__LIST OF TASKS__:
1: Decide whether each statement agrees with the text on integration below. Answer yes or no for each, and quote the deciding words of the text exactly.
(a) The first answer multiplies the top and bottom by $\frac{1}{x^2}$ instead of doing partial fraction decomposition.
(b) The first answer says the numerator is the derivative of the denominator times 2.
(c) The third answer lets $u=x+3$.
2: In the text on integration below, what form of integral does the first answer say it has?

You could do partial fraction decomposition, but instead let's multiply the top and bottom by $\frac{1}{x^2}$:

$$3\int\frac{3}{3x+x^2}dx = 3\int \frac{\frac{3}{x^2}}{\frac{3}{x}+1}dx$$

Notice that the numerator is the derivative of the denominator times $-1$, so we have an integral of the form $\int\frac{du}{u}$, which integrates to

$$ -3\log\left(\frac{3}{x}+1\right)+C$$

Then substitute back in for $t$:

$$ -3\log\left(\frac{3}{\sqrt[3]{t}}+1\right)+C$$

Answer 2

$$\int \frac{3}{t(3 + t^{1/3})} \, dt = \int \frac{1}{3 + t^{1/3}} \cdot 9t^{-1/3} \cdot \frac{1}{3} t^{-2/3} \, dt,$$ so with the substitution $$u = 3 + t^{1/3}, \quad du = \frac{1}{3} t^{-2/3} \, dt, \\ t^{-1/3} = \frac{1}{u-3},$$ we obtain $$\int \frac{3}{t(3+t^{1/3})} \, dt = \int \frac{1}{u} \cdot \frac{9}{u-3} \, du = 3 \int \left( \frac{1}{u-3} - \frac{1}{u} \right) \, du = 3 \log\left|\frac{t}{(3+t^{1/3})^3}\right| + C.$$

Answer 3

To finish your calculation:

$$\int\frac{9}{x(3+x)}$$

Take partial fractions

$$=3\int \frac{1}{x+3}dx+2\int\frac{1}{x}dx$$

Let $u=x+3,du=dx$ have

$$=3\int\frac{1}{u}du+2\int\frac{1}{x}dx$$

Then exists $C\in\mathbb{R},s.t.$

$$=3\ln(u)+2\ln(x)+C$$

Substitute $u$ back, we have

$$=3\ln(x+3)+2\ln(x)+C$$

__PROVIDED INFORMATION__:
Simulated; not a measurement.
{"formula": "Ru2InSn", "space_group": "P4/mmm", "property": "orbital make-up of the electronic states", "method": {"name": "r²SCAN, with Löwdin's projections of the states", "program": "our DFT code", "known_error": "In our tests on 61 crystals, our DFT code and VASP agreed within 0.05 eV on a centre and 1 point on a share nine times in ten, but another choice of orbitals often changes a share by 10 to 60% of itself, and typically moves a centre by 0.1 eV, or by 0.3 for an early metal's d and 0.7 for a metal's p."}, "notes": ["Our DFT code projects the states on free atoms' orbitals, made orthogonal by Löwdin's method, and our own script averages over energy, so counts and shares are approximate.", "A shell's centre is the mean energy of the middle 80% of its filled states, over all its element's atoms, and its marks are the means around their 10% and 90% points. Its count includes its share of the bonds, so a formally empty shell has one too.", "Energies are from the Fermi level, and states are counted down to −12 eV, or −17 for In 5s, In 5p, Sn 5s and Sn 5p. A shell may have gaps between its marks, so its centre is a mean and needn't be a level. Weight in a distant band can pull a mark far out, and the centre too.", "Densities of states are of both spins, and are converged to about 5%, except beside narrow peaks and in dips. Those at the Fermi level are averaged over about 0.1 eV, so beside a steep edge they take in its tail.", "The rest of the states lies in shells that aren't named, such as most elements' outer s, or in no orbital, as between the atoms. Most metals' empty p shells aren't projected on, so their neighbours' counts and shares take in part of that weight.", "These states are calculated without spin–orbit coupling, which would split In 5p and Sn 5p."], "values": {"filled_shells": {"Ru 4d": {"electrons_per_atom": 7.6, "centre_eV": -1.91, "lower_mark_eV": -4.5, "upper_mark_eV": -0.5}, "In 5s": {"electrons_per_atom": 0.9, "centre_eV": -6.66, "lower_mark_eV": -8.7, "upper_mark_eV": -4.2}, "In 5p": {"electrons_per_atom": 2.0, "centre_eV": -3.82, "lower_mark_eV": -7.9, "upper_mark_eV": -1.2}, "Sn 5s": {"electrons_per_atom": 1.1, "centre_eV": -8.61, "lower_mark_eV": -10.6, "upper_mark_eV": -5.6}, "Sn 5p": {"electrons_per_atom": 2.4, "centre_eV": -4.24, "lower_mark_eV": -7.8, "upper_mark_eV": -1.6}}, "states_at_the_fermi_level_per_eV_per_atom": 0.31, "mean_states_per_eV_per_atom_in_ranges_from_the_fermi_level": {"−1.5 to 0 eV": 1.16, "−0.3 to 0 eV": 0.5, "0 to 0.3 eV": 0.27, "0 to 1.5 eV": 0.41}, "shares_at_the_fermi_level_percent": {"Ru 4d": 72, "In 5p": 8, "Sn 5p": 8, "Sn 5s": 3, "In 5s": 3, "the rest": 7}, "states_at_the_fermi_level_per_eV_per_atom_of_its_element": {"Ru 4d": 0.45, "In 5s": 0.033, "In 5p": 0.1, "Sn 5s": 0.037, "Sn 5p": 0.095}}, "structure": {"cell": {"a": 3.194, "c": 6.415}, "sites": [["Ru", "2g", 0, 0, 0.2587], ["In", "1c", 0.5, 0.5, 0], ["Sn", "1d", 0.5, 0.5, 0.5]], "relaxed_in": "r²SCAN", "starting_structure": "a calculated one from the Alexandria database"}, "ground_state": {"method": "r²SCAN", "program": "our DFT code", "energy_above_hull_meV_per_atom": 63, "magnetic_order": "none"}, "notes_on_the_results": {"notes": ["Within 1.5 eV of the Fermi level the density of states, per eV and atom and averaged over about 0.1 eV, is highest (1.76) at −0.80 eV. It stays above half of that from −1.38 to −0.28 eV. Within 1.5 eV of the Fermi level it is lowest (0.19) at +0.65 eV."]}, "run_times": {"this_property": ["Our DFT code, r²SCAN single point with density of states (4 atoms, 726 k-points, 4,410-point k-mesh for the density of states): 24 s on 4 vCPUs (Intel Xeon)."]}}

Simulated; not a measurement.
{"formula": "In2AlF6", "space_group": "C2/m", "property": "lattice thermal conductivity", "of": {"temperature_K": 300}, "method": {"name": "harmonic phonons by finite displacements in r²SCAN", "program": "Our DFT code for the forces and phonopy 4.13 for the interpolation, with our own scripts for the force constants and sums", "known_error": "In our tests of r²SCAN, 11 of 136 crystals with a measured structure had an imaginary mode, and in 7 crystals whose lowest mode was at 20i to 73i cm⁻¹, VASP's lay within 9 cm⁻¹ of it."}, "notes": ["The electrons are smeared by 0.15 eV, which weakens any anomaly that comes from the Fermi surface.", "In a metal an imaginary mode can depend on the functional: in our test on a compound without moments, one of about 70i cm⁻¹ in r²SCAN was a real 75 in PBEsol.", "The k-points can move a metal's low modes far: in our tests a denser mesh raised one by half in one metal, and made a large imaginary one real in another.", "Wavevectors q are in the reciprocal axes of the conventional cell."], "caution": "The crystal's structure or ground state is in some doubt; see the notes after the results.", "structure": {"cell": {"a": 7.872, "b": 7.199, "c": 4.757, "beta": 112.81}, "sites": [["In", "4i", 0.3719, 0, 0.66], ["Al", "2a", 0, 0, 0], ["F", "4i", 0.1404, 0, 0.7802], ["F", "8j", 0.1515, 0.1711, 0.2526]], "relaxed_in": "r²SCAN", "starting_structure": "a calculated one from the Alexandria database"}, "values": {"conductivity_W_per_m_K": null}, "ground_state": {"method": "r²SCAN", "program": "our DFT code", "energy_above_hull_meV_per_atom": 17, "magnetic_order": "none"}, "notes_on_the_results": {"notes": ["No conductivity was calculated, since the Boltzmann equation needs every phonon to be real.", "There are imaginary modes at 1 of the 6 wavevectors that were calculated. The lowest calculated mode is 41i cm⁻¹ at q = (0, 0, 1/2). It has 92% of its kinetic energy on F. F moves furthest. So the crystal, as calculated, would distort at 0 K, unless zero-point motion prevents it. Heat can make such a structure stable, which harmonic phonons can't show.", "The remaining notes are on the crystal's structure and ground state.", "In our runs, under 1% of the halogen-rich crystals that began from a measured structure were metals without moments. So the real crystal may distort, split its valences or take moments, and have a gap, though HSE06 seldom opened one in such a metal's own structure."]}, "run_times": {"this_property": ["Our DFT code, r²SCAN single point (9 atoms, 480 k-points): 29 s on 4 vCPUs (AMD EPYC).", "Our DFT code, r²SCAN single point, 100 runs: from 12 s (9 atoms, 480 k-points) to 64 s (18 atoms, 560 k-points) on 16 vCPUs, summing to 45 min.", "phonopy, phonon spectrum and thermal properties from given force constants (9 atoms): 2 s on 4 vCPUs (AMD EPYC).", "phonopy, phonon density of states from given force constants (9 atoms): 2 s on 4 vCPUs (AMD EPYC).", "Together these used 12 vCPU-hours."]}}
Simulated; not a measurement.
{"formula": "NbPd8Zn2", "space_group": "C2/m", "property": "Bader charges", "method": {"name": "r²SCAN, with Bader's analysis of the density", "program": "our DFT code", "known_error": "In our tests on over 100 crystals, our DFT code's and VASP's mean charges of an element differed by 0.01 e in the median, and by about 0.3 e at most, in perchlorates, where our DFT code's match a calculation with all the electrons."}, "notes": ["Sites are numbered by element in the order of the structure's list, and are given only where an element's atoms differ by 0.05 e or more.", "A Bader charge is not an oxidation state: in a salt it's usually smaller, and in an alloy it also counts how the atoms share the space.", "Our own script averages the atoms' charges, and gives any maximum of the density on a bond between two like atoms of a non-metal or metalloid to those atoms.", "Electrons between the atoms, as in an electride, count as an atom's unless the density has a maximum there."], "values": {"mean_charges_e": {"Nb": 1.55, "Pd": -0.32, "Zn": 0.51}, "charges_of_unlike_sites_e": {"Pd1": -0.32, "Pd2": -0.3, "Pd3": -0.37, "Pd4": -0.3}, "mean_basin_volumes_Å3": {"Nb": 12.6, "Pd": 15.9, "Zn": 11.4}}, "structure": {"cell": {"a": 13.869, "b": 3.98, "c": 6.19, "beta": 107.62}, "sites": [["Nb", "2a", 0, 0, 0], ["Pd", "4i", 0.0991, 0, 0.4574], ["Pd", "4i", 0.1807, 0, 0.9238], ["Pd", "4i", 0.3591, 0, 0.8077], ["Pd", "4i", 0.4568, 0, 0.2703], ["Zn", "4i", 0.2789, 0, 0.3549]], "relaxed_in": "r²SCAN", "starting_structure": "a calculated one from the Alexandria database"}, "ground_state": {"method": "r²SCAN", "program": "our DFT code", "energy_above_hull_meV_per_atom": 63, "magnetic_order": "none"}, "run_times": {"this_property": ["Our DFT code, r²SCAN single point with Bader charges (11 atoms, 600 k-points): 37 s on 16 vCPUs (Intel Xeon)."]}}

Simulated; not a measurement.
{"formula": "HgCdTe2", "space_group": "Pbcn", "property": "effective masses", "method": {"name": "r²SCAN+rVV10 without spin–orbit coupling or phonons, as the bare bands' conductivity masses, averaged over each edge's carriers at 300 K", "program": "The DFT code and BoltzTraP2 26.3.1", "known_error": "In our tests against HSE06 with spin–orbit coupling, r²SCAN's mean masses were 8% off for the electrons of 12 semiconductors and 13% off for the holes of nine, which were mostly too light."}, "notes": ["The layers lie in the ac plane.", "A carrier's mass is the harmonic mean over directions.", "The distance to the next band is the least at one k-point, among the states within 0.1 eV of the edge.", "Spin–orbit coupling on its heavy atoms can change the masses markedly.", "The remaining notes are on the crystal's structure and ground state.", "Without spin–orbit coupling, a narrow gap in r²SCAN+rVV10 of a compound of Sb, Te, Hg or Tl can be too wide as well as too narrow.", "With spin–orbit coupling a gap in r²SCAN+rVV10 is usually too narrow, so it needn't be nearer the real one than the gap without."], "caution": "The crystal's structure or ground state is in some doubt; see the notes after the results.", "structure": {"cell": {"a": 6.35, "b": 12.985, "c": 6.426}, "sites": [["Hg", "4c", 0, 0.0954, 0.25], ["Cd", "4c", 0, 0.7462, 0.25], ["Te", "8d", 0.2117, 0.3828, 0.0476]], "relaxed_in": "r²SCAN+rVV10", "starting_structure": "a calculated one from the Alexandria database"}, "values": {"electron_mass_mₑ": 0.29, "electron_masses_by_direction_mₑ": {"along c": 0.19, "along a": 0.2, "along b": 3.4}, "electron_mass_within_layers_mₑ": 0.2, "electron_density_of_states_mass_mₑ": 0.45, "effective_density_of_conduction_states_at_300_K_per_cm3": 7.5e+18, "conduction_bottom_at": "Γ", "distance_to_the_next_conduction_band_eV": 0.0, "hole_mass_mₑ": 0.9, "hole_masses_by_direction_mₑ": {"along b": 0.77, "along a": 0.82, "along c": 1.2}, "hole_mass_within_layers_mₑ": 0.99, "hole_density_of_states_mass_mₑ": 2.8, "effective_density_of_valence_states_at_300_K_per_cm3": 1.2e+20, "valence_top_at": "Γ", "distance_to_the_next_valence_band_eV": 0.0}, "ground_state": {"method": "r²SCAN+rVV10", "program": "dft", "energy_above_hull_meV_per_atom": 29, "magnetic_order": "none"}, "notes_on_the_results": {"notes": ["The remaining notes are on the crystal's structure and ground state.", "The crystal's relaxation began in space group P2_1/c with 16 atoms in the primitive cell, and ended within 0.03 Å of the higher symmetry of space group Pbcn.", "Another structure of this formula, one from the Materials Project in space group R3m, lies 25 meV per atom below the crystal.", "The ground state's band edges weren't searched for again with spin–orbit coupling, so its gap with that may be too wide."]}, "run_times": {"this_property": ["r²SCAN+rVV10 single point with band energies, 6 runs (16 atoms, 18 k-points): from 12 s (bands at 33 k-points) to 54 s (bands at 320 k-points) on 16 vCPUs (AMD EPYC), summing to 4.1 min.", "BoltzTraP2, band interpolation and Boltzmann transport (16 atoms, 6 bands, 755 irreducible k-points): 17 s on 4 vCPUs (AMD EPYC).", "Together these used 66 vCPU-minutes."]}}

__ANSWERS TO EACH TASK__:
1:
(a) Yes: "You could do partial fraction decomposition, but instead let's multiply the top and bottom by $\frac{1}{x^2}$"
(b) No: "the numerator is the derivative of the denominator times $-1$"
(c) Yes: "Let $u=x+3,du=dx$ have"

2: An integral of the form $\int\frac{du}{u}$.